Eintracht Frankfurt players soak up the adulation after winning the Europa League final (AFP via Getty)

The Champions League has been shaped, and now reformed, so that the wealthiest clubs have more games and the greatest chance to go further. How else to describe a prize-money system where, on the last day of last season, Leicester City would have only been guaranteed just under £2m by qualifying but Chelsea were ensured close to £30m?

It is a virtuous cycle for the biggest clubs, but one that gradually pushes everyone else away. That’s how you get to a world where it’s considered a “fairytale” that Ajax – four-time European champions – or Villarreal, seventh-wealthiest club in Spain, get to the semi-finals.

Even some players now talk of “always playing in the same stadiums”, although it should be added that many of them of course love it. That’s another element of this irony.

It is arguably this very familiarity that produces such fireworks, since it fosters storylines, creates tensions and also forces managers to be more innovative. They must constantly second-guess – or third- or fourth-guess – the opposition.

It’s just hard not to think that even a slight redistribution from this – like, say, rebalancing prize money or increasing solidarity funds – would not negatively affect the football and would increase the competitive element. You could still have the same sporting peaks with a greater spread of clubs. The only reason that sides like Villarreal – or Ajax or Benfica or any mid-tier club you care to think of – are not as glamorous or as strong is because they don’t have the money to keep their better players there for longer.

There is greater poignancy to it now, but no one saw Dynamo Kyiv as an upstart dragging things down in 1999. They were one of Europe’s most exciting teams.

So it was for most of European Cup history. Consider that first 1956 final, which took place 13km from the Stade de France at Parc des Princes. Inaugural champions Real Madrid had to come back from 2-0 down to win 4-3 against Stade Reims. The French side’s status has since been lost to history, but they were then one of Europe’s most thrilling teams. They actually lost the brilliant Raymond Kopa to Madrid straight after that final, something that hung over the game, but were able to replace him with 1958 World Cup top scorer Just Fontaine for their return to the showpiece three years later.

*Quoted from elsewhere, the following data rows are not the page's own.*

According to r²SCAN, Ru3VTa2 (space group Pmma) has a magnitude of CQ(V) of 1.27 MHz and a highest NQR transition frequency for V of 0.261 MHz.
At the r2SCAN+rVV10 level, LaBrCl2 (space group P21/m) shows a magnitude of CQ(Br) of 51.3 MHz and a highest NQR transition frequency for Br of 27.5 MHz.
At the r²SCAN level, Sc4Cu2AuZn (space group R-3m) shows a magnitude of CQ(Zn) of 1.91 MHz and a highest NQR transition frequency for Zn of 0.572 MHz.
At the r²SCAN level, Ir3BiBa2O12 (space group C2/m) shows a magnitude of CQ(Bi) of 304 MHz and a highest NQR transition frequency for Bi of 50.6 MHz.
According to r²SCAN, Y2NiPdAl4 (space group Amm2) has a magnitude of CQ(Pd) of 61.0 MHz and a highest NQR transition frequency for Pd of 18.1 MHz.
At the r²SCAN level, Pd3Mg2Sc3 (space group P63/mcm) shows a magnitude of CQ(Mg) of 0.980 MHz, a highest NQR transition frequency for Mg of 0.294 MHz, an electric field gradient Vzz at Pd of -5.90 ×10²¹ V/m², a η of the EFG at Pd of 0.92, a magnitude of CQ(Pd) of 94.2 MHz and a highest NQR transition frequency for Pd of 25.3 MHz.
According to r²SCAN, TaVGeC (space group P-6m2) has a magnitude of CQ(V) of 0.579 MHz, a highest NQR transition frequency for V of 0.124 MHz, an electric field gradient Vzz at C of 0.14 ×10²¹ V/m² and a η of the EFG at C of 0.00.
At the r²SCAN level, Ba2AlGe2 (space group Ibam) shows a magnitude of CQ(Al) of 3.43 MHz, a highest NQR transition frequency for Al of 1.01 MHz, an electric field gradient Vzz at Ge of -2.78 ×10²¹ V/m², a η of the EFG at Ge of 0.42, a magnitude of CQ(Ge) of 13.2 MHz and a highest NQR transition frequency for Ge of 2.16 MHz.
At the r²SCAN level, HfBa4O6 (space group R-3c) shows a magnitude of CQ(O) of 0.656 MHz and a highest NQR transition frequency for O of 0.182 MHz.
According to r2SCAN+rVV10, In3CuAs2Se2 (space group P-4m2) has a magnitude of CQ(As) of 10.9 MHz, a highest NQR transition frequency for As of 5.47 MHz, an electric field gradient Vzz at Se of -14.2 ×10²¹ V/m² and a η of the EFG at Se of 0.84.
According to r²SCAN, Mo3WVTi (space group P21/m) has a magnitude of CQ(V) of 0.508 MHz, a highest NQR transition frequency for V of 0.109 MHz, an electric field gradient Vzz at W of 7.32 ×10²¹ V/m² and a η of the EFG at W of 0.49.
According to r²SCAN, Hf2Ru3Ga2 (space group C2/m) has a magnitude of CQ(Ga) of 35.0 MHz and a highest NQR transition frequency for Ga of 17.5 MHz.
At the r2SCAN+rVV10 level, RbK2BiSe3 (space group P213) shows a magnitude of CQ(Bi) of 315 MHz, a highest NQR transition frequency for Bi of 52.5 MHz, an electric field gradient Vzz at Se of 31.7 ×10²¹ V/m² and a η of the EFG at Se of 0.08.
According to r²SCAN, Hf4TiZn (space group P4/mmm) has a magnitude of CQ(Zn) of 4.40 MHz and a highest NQR transition frequency for Zn of 1.32 MHz.
According to r²SCAN, CsSbTeO6 (space group P312) has a magnitude of CQ(Sb) of 59.3 MHz, a highest NQR transition frequency for Sb of 17.8 MHz, an electric field gradient Vzz at Te of 3.23 ×10²¹ V/m², a η of the EFG at Te of 0.00, an electric field gradient Vzz at O of 11.0 ×10²¹ V/m² and a η of the EFG at O of 0.84.
At the r²SCAN level, gittinsite (ZrCaSi2O7) shows a magnitude of CQ(Zr) of 26.7 MHz, a highest NQR transition frequency for Zr of 7.13 MHz, an electric field gradient Vzz at Si of 1.91 ×10²¹ V/m² and a η of the EFG at Si of 0.77.
At the r²SCAN level, AlMnHf2 (space group P4/mmm) shows a magnitude of CQ(Mn) of 15.1 MHz, a highest NQR transition frequency for Mn of 4.53 MHz, an electric field gradient Vzz at Al of -0.29 ×10²¹ V/m², a η of the EFG at Al of 0.00, a magnitude of CQ(Al) of 1.03 MHz and a highest NQR transition frequency for Al of 0.308 MHz.
At the r²SCAN level, GaPd2SrGe (space group P4/nmm) shows a magnitude of CQ(Ga) of 11.8 MHz and a highest NQR transition frequency for Ga of 5.88 MHz.
According to r2SCAN+rVV10, Ag3CsCl4 (space group Cmmm) has a magnitude of CQ(Cl) of 16.5 MHz and a highest NQR transition frequency for Cl of 9.47 MHz.
According to r²SCAN, BaGaPO (space group P3m1) has a magnitude of CQ(Ga) of 16.0 MHz, a highest NQR transition frequency for Ga of 8.00 MHz, an electric field gradient Vzz at P of -7.22 ×10²¹ V/m², a η of the EFG at P of 0.00, an electric field gradient Vzz at O of 7.12 ×10²¹ V/m² and a η of the EFG at O of 0.00.
At the r²SCAN level, MgY2LaN (space group P4/mmm) shows a magnitude of CQ(N) of 0.429 MHz and a highest NQR transition frequency for N of 0.322 MHz.
According to r²SCAN, BaMg2PdZn (space group P4/mmm) has a magnitude of CQ(Mg) of 16.7 MHz, a highest NQR transition frequency for Mg of 4.95 MHz, an electric field gradient Vzz at Pd of -4.77 ×10²¹ V/m², a η of the EFG at Pd of 0.00, a magnitude of CQ(Pd) of 76.1 MHz and a highest NQR transition frequency for Pd of 22.8 MHz.
According to r²SCAN, GdBaSi4N7 (space group P63mc) has a magnitude of CQ(Gd) of 106 MHz and a highest NQR transition frequency for Gd of 53.2 MHz.
At the r2SCAN+rVV10 level, C5H9NO3S (space group P-1) shows a magnitude of CQ(S) of 38.1 MHz and a highest NQR transition frequency for S of 21.1 MHz.
According to r²SCAN, HfHgGeO5 (space group C2/c) has a magnitude of CQ(Ge) of 21.4 MHz and a highest NQR transition frequency for Ge of 3.53 MHz.
According to r2SCAN+rVV10, Sb2AsTe (space group R-3m) has a magnitude of CQ(As) of 19.1 MHz, a highest NQR transition frequency for As of 9.57 MHz, an electric field gradient Vzz at Te of 8.14 ×10²¹ V/m² and a η of the EFG at Te of 0.00.
According to r2SCAN+rVV10, VKPS5 (space group C2/m) has a magnitude of CQ(V) of 6.28 MHz, a highest NQR transition frequency for V of 1.35 MHz, an electric field gradient Vzz at P of -1.95 ×10²¹ V/m² and a η of the EFG at P of 0.92.
At the r2SCAN+rVV10 level, BiTlLiRb (space group R3m) shows a magnitude of CQ(Li) of 0.180 MHz, a highest NQR transition frequency for Li of 0.090 MHz, an electric field gradient Vzz at Tl of -3.56 ×10²¹ V/m², a η of the EFG at Tl of 0.00, an electric field gradient Vzz at Bi of 16.7 ×10²¹ V/m² and a η of the EFG at Bi of 0.00.
According to r²SCAN, AlGa6Sr12 (space group Im-3) has a magnitude of CQ(Ga) of 21.9 MHz, a highest NQR transition frequency for Ga of 11.5 MHz and an electric field gradient Vzz at Al of 0.00 ×10²¹ V/m².
According to r²SCAN, TaCoAu2 (space group P4mm) has a magnitude of CQ(Co) of 28.8 MHz and a highest NQR transition frequency for Co of 6.18 MHz.
According to r2SCAN+rVV10, C15H19NO4S (space group P21) has a magnitude of CQ(S) of 46.1 MHz and a highest NQR transition frequency for S of 24.2 MHz.
At the r²SCAN level, Ga4RuNi2Sr (space group R-3m) shows a magnitude of CQ(Ni) of 1.80 MHz, a highest NQR transition frequency for Ni of 0.902 MHz, an electric field gradient Vzz at Ru of -1.92 ×10²¹ V/m², a η of the EFG at Ru of 0.00, a magnitude of CQ(Ru) of 21.3 MHz and a highest NQR transition frequency for Ru of 6.39 MHz.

Now, as they reel from Kylian Mbappe’s decision, there is at least the danger that Madrid will serve as a throwback themselves.

Kylian Mbappe has rejected his move to Real Madrid and signed a three-year extension at PSG (AFP via Getty)

The top levels of the game are pricing them out. That’s how you become a Milan 2007. That is why they pushed for a Super League, and why they are still putting up a legal fight to be allowed to set up their own competitions.

This time, in some other echoes of 1955, Uefa has instead sought to institutionalise some of the plot’s plans with its own Champions League reforms. The wealthiest clubs will be guaranteed more matches. That is despite the Super League’s failure, and despite the widespread unpopularity of the new competition.

The issue is still that it evades the Champions League’s true problems, which are primarily around financial disparity, rather than actually addressing them.

As for the address at which this great competition was first founded, the Hotel Ambassador is now a Marriott. It’s been branded and globalised, a sense of distinctive old-world prestige replaced by a uniform modern sheen. It’s another symbol for the competition itself.